2011-04-26 Thread Darren Hart


On 04/26/2011 08:22 PM, Bruce Ashfield wrote:
> On 11-04-26 11:00 PM, Darren Hart wrote:
>> git.yoctoproject.org hosts a number of different repositories, some of
>> which host limited user contributions (such as poky-contrib). These
>> repositories are setup and administered by a yoctoproject.org system admin.
>>
>> As our developer base grows, the need for user creatable git trees also
>> grows. Eventually, *-contrib isn't going to scale, and neither will the
>> system admin. There are plenty of available places individuals can
>> create publicly accessible trees (github, kernel.org, or any number of
>> similar sites). However, I think it would be beneficial for at least
>> very active developers to be able to create and destroy trees on a whim,
>> without having to involve the system admin with each event.
>>
>> kernel.org provides a git web interface for user created trees. I'd like
>> to see something similar available at yoctoproject.org in order to
>> establish single place to go looking for "yocto developer trees". Users
>> would have to justify their request for a user account and agree to a
>> terms of use. This has served the Linux kernel community very well. I
>> think it could do the same for us.
>>
>> Note: I am not offering to setup such a service or even say that it's
>> possible with the current resources. I just wanted to throw the idea out
>> there and see if others have found a similar gap in the development
>> environment and if this idea would address that gap.

▬▬▬▬▬▬

▸ **EXERCISE**
List every different web address ending in ".org" that appears in the email about user creatable git trees, giving each one once.

▸ **DATA EXCERPT**
▬▬▬▬▬▬

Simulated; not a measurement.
{"formula": "BaSi2O5", "space_group": "Pnma", "property": "refractive index and optical absorption", "method": {"name": "r²SCAN by independent particles, moved to HSE06's gap, without excitons, local fields, phonons or spin–orbit coupling", "program": "dft", "known_error": "In our tests on 54 crystals with direct gaps over 1.2 eV, it missed the refractive index measured below the gap by 3% on average, while Abbe numbers were about a quarter too high, and absorption near the edge was often only half the measured."}, "notes": ["The onsets share the error of HSE06's gap. In our tests on 19 crystals other than halides to which it gave over 6 eV, HSE06 missed the measured gap, mostly an edge of absorption, by 0.65 eV on average, and was usually too narrow.", "The remaining notes are on the crystal's structure and ground state.", "The gap in r²SCAN is typically 20 to 30% too narrow, by our tests."], "structure": {"cell": {"a": 13.557, "b": 7.7, "c": 4.633}, "sites": [["Ba", "4c", 0.0437, 0.25, 0.2152], ["Si", "8d", 0.1834, 0.5481, 0.6378], ["O", "4c", 0.3384, 0.25, 0.0448], ["O", "8d", 0.0865, 0.0375, 0.7619], ["O", "8d", 0.219, 0.0541, 0.3459]], "relaxed_in": "r²SCAN", "starting_structure": "a measured one from the Crystallography Open Database"}, "values": {"refractive_index_at_long_wavelengths": 1.61, "electronic_permittivity": 2.58, "refractive_index_at_589_nm": 1.62, "refractive_index_at_589_nm_by_polarisation": {"along a": 1.63, "along b": 1.62, "along c": 1.61}, "birefringence_at_long_wavelengths": 0.023, "birefringence_at_589_nm": 0.023, "abbe_number": 71, "onset_of_direct_absorption_at_1_per_μm_eV": 6.96, "onset_above_band_gap_eV": 0.35, "onset_of_direct_absorption_at_10_per_μm_eV": 8.15, "direct_absorption_at_589_nm_per_μm": 0, "efficiency_of_an_ideal_solar_cell_0.5_μm_thick_by_direct_absorption_percent": 0.0}, "measured": ["Measured: refractive index 1.617 (sanbornite (β, orthorhombic), at 589 nm, single value for biaxial crystal)."], "ground_state": {"method": "r²SCAN", "program": "dft", "energy_above_hull_meV_per_atom": 0, "magnetic_order": "none"}, "notes_on_the_results": {"notes": ["Every transition is moved up by 1.11 eV, which makes the least direct gap 6.78 eV, as in HSE06. The band gap in HSE06 is 6.60 eV, and without phonons nothing is absorbed between the two.", "The transition across r²SCAN's least direct gap, at Γ, is weak: its Kane energy 2|p|²/m is 0.70 eV, as a mean over polarisations (0.00 along a, 2.1 along b and 0.00 along c). The first transition at that point whose mean Kane energy is 1 eV or more lies 1.35 eV higher.", "Some polarisation reaches 1 per μm at 6.80 eV, and at 7.31 eV all of them do, a spread of 0.51 eV. By axis, it is first reached at 7.31 eV along a, 6.80 eV along b and 7.00 eV along c.", "Up to 14 eV, the mean ε₂, smoothed, has peaks of 3.0 at 9.8 eV and 2.7 at 11.1 eV."]}, "run_times": {"this_property": ["HSE06 single point with band energies (32 atoms, 18 k-points, bands at 1 k-point): 2.3 min on 16 vCPUs (Intel Xeon).", "r²SCAN single point with independent-particle optics, 2 runs (32 atoms, 32 k-points): 25 s (1 k-point for the optics, 89 empty bands) and 16 min (128 empty bands) on 4 vCPUs (AMD EPYC).", "Together these used 1.7 vCPU-hours."]}}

▬▬▬▬▬▬

▸ **FINAL ANSWER**
git.yoctoproject.org, yoctoproject.org, kernel.org